SAS Datasets not only contain data but also a whole lot of metadata information within. The most commonly used information from this metadata is as follows -
- Variable Name
- Variable Label
- Variable Type (num/char)
- Format
- Variable Position
- Length
In SAS, typically the PROC CONTENTS procedure is used by programmers to extract out this dataset level and column/variable level metadata; and it look something like this -
proc contents data = mycas.cars;
run;
If you are trying to read this information using Python, then you have a couple of options, but here we will focus on an amazing Python library called pyreadstat
. Some quick brief about pyreadstat
About pyreadstat
Python package to read sas, spss and stata files into pandas data frames. It is a wrapper for the C library readstat.
Let's follow a few steps to understand how pyreadstat
can be used to read SAS dataset metadata in a way that the output looks similar to the SAS Proc Contents output.
Step 1.
Install pyreadstat
on your computer, if you haven't already.
pip install pyreadstat pandas
Step 2.
Start a new program metadata.py
and import this library into the program.
import pyreadstat as prs
import pandas as pd
Step 3.
Invoke the .read_sas7bdat()
function from the prs
object which reads the SAS dataset (data as well as metadata)
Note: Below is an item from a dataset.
crystal, space group, system, functional, remark, result
V_O defect in the interface region of a-La2O3 on a-SiO2, -, "1.8 Å into the amorphous La2O3 from interface 1, total charge 0, reaction: the O vacancy + H2 → 2 H on its cations", r2SCAN + harmonic transition-state theory, "one path at one site in one model; a lower spin state wasn't relaxed; only H's modes are counted, with one too many at the saddle; no tunnelling; not checked against measurements", hydrogen/deuterium rate ratio of the forward reaction at 125 °C 1.1; hydrogen/deuterium rate ratio of the forward reaction at 400 °C 1.0
Ga-Zn-O in the amorphous phase (Ga:Zn at. ratio 1:2), -, "O atom (bonded to 2 Ga and 1 Zn; 3.39 Å from the defect) at an O vacancy holding one H (charge -1; as H on metal; the missing O was bonded to 2 Ga and 1 Zn; nearest metals Ga at 1.6 Å, Ga at 1.7 Å, Zn at 2.1 Å, Zn at 2.6 Å and Zn at 3.5 Å)", HSE06 on r2SCAN geometries, "such values missed their lab check; a learned potential made the glass; metals trap two of the electrons, and in HSE06 such forms are almost never as stable as charge +1", ¹⁷O quadrupolar coupling constant C_Q 5.54 MHz
monoclinic HfO2, P21/c, "N on O's site next to interstitial F, charge -1, spin 1/2, on the O site with 3 Hf at a mean 2.08 Å, about C1 symmetry, nucleus: Hf with 7 O at 2.05 to 2.31 Å and 1 F at 2.20 Å, 4.19 Å from the atom with the most spin", r2SCAN on HSE06 geometries, this charge is never the stable one; the isotropic part lacks core polarization, ¹⁷⁷Hf isotropic hyperfine parameter a_iso 5.50 MHz; axial hyperfine constant b of hafnium-177 with A∥ = a + 2b 0.79 MHz
"clean GaN(10-10), with one Al atom in the nearest like top site that isn't bonded to the site", -, "reaction NH3(g) → NH2* + H* (dissociative adsorption; NH2 goes to the Ga atom and H to the N atom) at two bonded surface atoms (bare Ga and bare N), 1.32 nm² cell", r2SCAN+rVV10, not checked against measurements, E_rxn (product vs. separated reactants) -2.14 eV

ae001, ae001_meta = prs.read_sas7bdat("c:/ae001.sas7bdat")
Step 4.
Initialise an empty pandas dataframe and assign each piece of information as below.
# initalise empty pandas dataframe
df_metadata = pd.DataFrame()
# read column name, labels into the new pandas dataframe
df_metadata["name"] = meta.column_names
df_metadata["label"] = meta.column_labels
Step 5.
Follow the same steps as above to read the remaining information -
- format << meta.original_variable_types
- type << meta.readstat_variable_types
- length << meta.variable_storage_width
This website gives very good detail about the functions and parameters available in pyreadstat
to read SAS datasets.
Hope you found this article useful. Happy coding!